By the late first millennium BCE, glassmakers in the eastern Mediterranean were making their glass from a mixture of coastal sand and naturally occurring soda (“natron”) from Egypt. The raw glass was made on a scale of many tonnes and shipped in lumps around the ancient world, to be re-melted and converted into artefacts. This mode of production allowed a significant up-scaling of the industry, accommodating developments in shaping processes such as slumping and blowing, so that large public buildings could be furnished with many tens of tonnes of glass window and mosaic. Natron glass dominated production until the eighth-ninth centuries, when technologies based upon the use of the ashes of burnt plants and trees became dominant.

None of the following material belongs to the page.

DD-r2SCANH with spin-orbit coupling predicts that ordered Cd₀.₇₅Zn₀.₂₅Te in I4̄2m has a computed band gap of 1.7 eV. r2SCAN meta-GGA predicts that the (0001) surface of Zr3In2C2 in R-3m has a work function of 4.2 eV. the study of a defect in HSE06 (with r2SCAN+rVV10's lattice and size correction) predicts that interstitial H (Hᵢ) in HgSi₂O₄ in R3̄m has a defect's donor level by HSE06, below the conduction-band bottom of 1.05 eV, a defect's acceptor level by HSE06, above the valence-band top of 0.51 eV and a defect's deepest level by HSE06, from the nearer band edge of 0.51 eV. r2SCAN meta-GGA predicts that ErCo₃Si₂ in Imma (elements: metals) has an energy of the cheapest swap of two unlike atoms of 2.87 eV. r2SCAN meta-GGA gives Ni7Pd3Au2 in P-1 a bulk modulus of 178 GPa. HSE06 hybrid DFT predicts that AuRhS₂ in R3̄m has a computed least direct gap of 2.32 eV and a computed band gap with spin-orbit coupling of 1.53 eV. r2SCAN meta-GGA predicts that a neutral vacancy on the N sublattice (V_N) in Sc₄O₃N₂ in Cmcm has a change of the net moment by a vacancy of 0.00 μB. r2SCAN meta-GGA predicts that Ag₂HgSiSeS₃ in Cm has a formation energy of -0.4 eV/atom. r2SCAN meta-GGA predicts that SrPtO₃ in Pbca has a mean surface energy of the equilibrium shape of 0.78 J/m², a share of the equilibrium shape on its main form of face of 48 %, a flatness of the equilibrium shape of 1.1, an elongation of the equilibrium shape of 3.23, a sphericity of the equilibrium shape of 0.78 and a formation energy of a 5 nm particle of -1.604 eV per atom. r2SCAN meta-GGA gives Fe₂Pd₇ in C2/m a magnetic moment of 1.0 μB/atom. RPA, on RPBE's structures gives the (10-14) surface of TiWC2 in R-3m (sites: 1) an adsorption energy of H in the RPA of 0.01 eV. r2SCAN meta-GGA gives ordered Ga₀.₅Al₁.₅O₃ in R3̄ a shear modulus of 145 GPa and a Young's modulus of 364 GPa. r2SCAN meta-GGA gives InTi₂N₂ in P4/nmm a formation energy of -1.4 eV/atom. r2SCAN+U predicts that Ni4Nb2O9 in Pbcn has a bulk modulus of 180 GPa. r2SCAN meta-GGA predicts that NaTcO₃ in Pn3̄ has a largest atomic moment of 0.57 μB, a magnetisation of 0.00 T, a size of the spin polarisation at Fermi level of 0.00 % and a lead of parallel spins over the best other order of -23 meV per magnetic atom. DFT-LDA gives V₄Pd₂C₃ in P3̄m1 a volume of 10 Å³/atom. r2SCAN meta-GGA predicts that YOs₂B₂ in Fddd has a magnetic moment of 0.0 μB/atom. r2SCAN+rVV10 predicts that AsS3 in P4132 (remark: no self-trapped carrier was found) has a hole self-trapping energy of 0.00 eV. r2SCAN meta-GGA gives the (10-10) surface of Ca3LaN3 in P63/mmc an ionization potential of 2.2 eV. HSE06+D3 predicts that CuIn₄SbF₂₀ in P1̄ has a computed least direct gap of 2.75 eV, a computed band gap with spin-orbit coupling of 2.75 eV, a density of 4.46 g/cm³ and an energy above competing phases of 20 meV/atom. r2SCAN meta-GGA predicts that Li2Sr2ScAlN4 in P21 has a bulk modulus of 91 GPa. r2SCAN+U gives Mg3Mn3V4O16 in R32 a computed least direct gap of 2.18 eV. r2SCAN+U predicts that europium(III) molybdate in Pba2 (remark: the magnetic order is undecided) has a magnetic moment of 0.7 μB/atom. r2SCAN meta-GGA gives Ti₄AlSb₂ in I4/mcm a volume of 20 Å³/atom. r2SCAN meta-GGA gives Ac₂Hf₂O₇ in Fd3̄m a magnetic moment of 0.0 μB/atom. r2SCAN meta-GGA gives Li₂CdGeS₄ in I4̄ a magnetic moment of 0.0 μB/atom. r2SCAN meta-GGA gives Mn7Ni8Al5 in P4/mmm a volume of 12 Å³/atom. r2SCAN meta-GGA predicts that the (0001) surface of KB4CN3 in P63/mmc (remark: may be polar) has a surface energy of 0.6 J/m2. r2SCAN meta-GGA predicts that the (121̄) OsIrSiP₇ surface in P2₁ (remark: may be polar) has a surface energy of 1.4 J/m2. r2SCAN meta-GGA predicts that the (310) Zr₂Ir surface in I4/mcm has a surface energy of 1.9 J/m2. r2SCAN meta-GGA gives the (011̄6) SrZr₂CN₂ surface in P3̄m1 a surface energy of 1.1 J/m2. Experiment gives GeS (Pnma) a smallest direct gap of 1.59 eV (single crystal, 295 K, photoreflectance) and a band gap of 1.6 eV. HSE06 hybrid DFT predicts that GeS in P213 has a computed least direct gap of 2.52 eV and a computed band gap with spin-orbit coupling of 2.52 eV.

From excavation evidence and compositional analysis, it is possible to distinguish at least nine compositional groups representing different primary production centres in the eastern Mediterranean. Their durations range from several hundred years to as little as a few decades. The production of raw glass does not appear to have occurred in Europe. Deliberate colouration or decolourisation techniques effectively branded the glass, informing the craftsmen about its working properties. Some regions appear to have preferentially received specific types of glass, potentially providing insights into contact, trade and (possibly) consumer taste. Evidence for recycling is frequent and by the ninth century CE the stripping of glass from large buildings for re-use appears to have occurred.